Ash (who will be seen in Karan Johar’s Ae Dil Hai Mushkil and Sanjay Gupta’s Jazbaa), and Kajol (whose comeback film will be produced by Ajay Devgn) are the latest on a list of Bollywood moms who are reviving their career.
Madhuri Dixit Nene and Juhi Chawla were seen in Gulaab Gang this year. The former starred in Dedh Ishqiya as well. Raveena Tandon is also set for a comeback, with Shab and Bombay Velvet lined up for release in 2015.
Commenting on the change of perception about mothers on the big screen, trade analyst Komal Nahta says, "Nowadays, if film-makers have a subject for an actress who is married and may have kids, they don’t mind approaching her. Being a mother is no longer an impediment."

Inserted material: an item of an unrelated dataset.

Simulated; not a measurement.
{"formula": "UPu2S5", "space_group": "Pnma", "property": "magnetic ground state among collinear orders", "method": {"name": "r²SCAN", "program": "dft", "known_error": "On compounds of Ce, Yb and the actinides in our tests, it told rightly whether a magnet has a net moment or is an antiferromagnet in 29 of 41, and gave moments to 30 of 43 that have no magnetic order."}, "notes": ["The moments are spins alone, and a site's is that within a sphere whose radius is about 0.4 of its atom's shortest bond.", "A label such as S1 counts that element's sites, in the structure's order.", "The values with spin–orbit coupling rest on a further run, with no atom moved and the spins started along c. All the others leave it out. A small change in an actinide's spin doesn't show that the coupling matters little.", "The polarisation is averaged over about 0.1 eV.", "A partly filled 5f shell has several states in r²SCAN, and a calculation can end in one that is up to 0.1 eV per atom above the lowest, with another gap and another ranking of the magnetic orders.", "The moments on uranium and plutonium are the spins alone, without the orbital moment, which opposes the spin and is usually as large or larger. The real moments on uranium and plutonium, and their order, may be quite different, or they may vanish. With five 5f electrons plutonium's real moment is about 1 μB at most, and with six it is zero, so a larger spin here doesn't mean a larger real moment.", "The fillings of the 5f orbitals in these states weren't compared, so some of the difference between them may not be a coupling of the spins.", "r²SCAN can give a metal moments that are too large, or that the real one lacks, and can choose the wrong order."], "caution": "Some of these results are doubtful; see the notes after them.", "values": {"magnetic_order": "ferromagnetic", "kind_of_order_is_decided_in_this_method": true, "net_moment_μB_per_formula_unit": 12.0, "magnetisation_T": 0.79, "site_moments_μB": {"U": 1.82, "Pu": 4.82, "S1": -0.09, "S2": -0.09, "S3": -0.08, "S4": -0.1}, "spin_polarisation_at_fermi_level_percent": 100, "whole_band_gap_of_the_insulating_spin_eV": 2.1, "with_spin_orbit": {"sizes_of_spin_moments_μB": {"U": 1.7, "Pu": 4.63}, "net_spin_moment_μB_per_formula_unit": 11.59}, "without_it_on_the_same_k_points": {"sizes_of_spin_moments_μB": {"U": 1.82, "Pu": 4.82}, "net_spin_moment_μB_per_formula_unit": 12.0}, "list_of_orders": [{"order": "parallel spins", "energy_meV_per_magnetic_atom": 0}, {"order": "spins opposed in none of the Pu–Pu pairs at 3.99 Å, all at 4.12 Å, none at 4.16 Å, none of the Pu–U pairs at 5.36 Å, all of the Pu–Pu pairs at 5.75 Å and none at 5.78 Å", "energy_meV_per_magnetic_atom": 32}, {"order": "spins opposed in none of the Pu–Pu pairs at 3.99 Å, all at 4.12 Å, none at 4.16 Å, all of the Pu–U pairs at 5.36 Å, all of the Pu–Pu pairs at 5.75 Å and none at 5.78 Å", "energy_meV_per_magnetic_atom": 32}, {"order": "Pu opposed to U (spins opposed in none of the Pu–Pu pairs at 3.99 Å, none at 4.12 Å, none at 4.16 Å, all of the Pu–U pairs at 5.36 Å, none of the Pu–Pu pairs at 5.75 Å and none at 5.78 Å)", "energy_meV_per_magnetic_atom": 52}, {"order": "spins opposed in none of the Pu–Pu pairs at 3.99 Å, all at 4.12 Å, all at 4.16 Å, all of the Pu–U pairs at 5.36 Å, all of the Pu–Pu pairs at 5.75 Å and all at 5.78 Å", "energy_meV_per_magnetic_atom": 80}]}, "structure": {"cell": {"a": 11.801, "b": 8.042, "c": 7.437}, "sites": [["U", "4c", 0.0095, 0.25, 0.0711], ["Pu", "8d", 0.1753, 0.002, 0.528], ["S", "4c", 0.0015, 0.25, 0.4574], ["S", "4c", 0.1881, 0.25, 0.8345], ["S", "4c", 0.2856, 0.25, 0.3049], ["S", "8d", 0.0965, 0.5425, 0.1648]], "relaxed_in": "r²SCAN", "starting_structure": "a calculated one from the Materials Project"}, "ground_state": {"method": "r²SCAN", "program": "dft", "energy_above_hull_meV_per_atom": 0}, "notes_on_the_results": {"notes": ["By their coarse meshes of k-points, the list's energies can be several meV off.", "The pairs that S bridges at over 140° are Pu–S–U at 5.36 Å (146°); and Pu–S–Pu at 5.75 Å (147 to 162°) and 5.78 Å (167°).", "This is the lowest state found from 16 collinear starts. The list's distances and energies, per U or Pu atom, are from rougher runs with fewer k-points, on the structure relaxed from parallel spins. With the two compared states relaxed and with the full k-points, the best other state lies 30 meV per U or Pu atom higher. The list leaves out further states, from +32 up.", "It is a half-metal, with its gap in the minority spin. r²SCAN puts the filled 5f levels of uranium and plutonium too high and the empty ones too low, which can close a gap, and then makes its magnetic order and spin polarisation unreliable.", "Spin–orbit coupling takes the ground state's density of states at the Fermi level from 0.34 to 0.50 per eV per atom."]}}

Film-maker Pradeep Sarkar, who recently worked with married actor Rani Mukerji in Mardaani, puts things in perspective. "The perception is fading because our actresses are no longer just heroes’ love interest, or eye candy. It’s more about character-oriented roles these days," he says.
Having said that, Bollywood mothers insist that kids will remain their first priority. "If I go on signing films, I’ll have no time. My kids are really young and my first priority will always be my family. I’m not in the rat race to prove myself anymore," Raveena told HT Café. She reportedly refused to enact kissing scenes in Shab. Her reasoning was that she didn’t do them at the peak of her career either.
According to exhibitor-distributor Akshaye Rathi, exposure to cinema from around the world has also played a part in this change. He says, "We have perpetually maturing audiences who know that if they are watching a film, it’s only about the character and not the ‘real’ actor. And we, as a movie-going nation, have matured a lot, thanks to global exposure."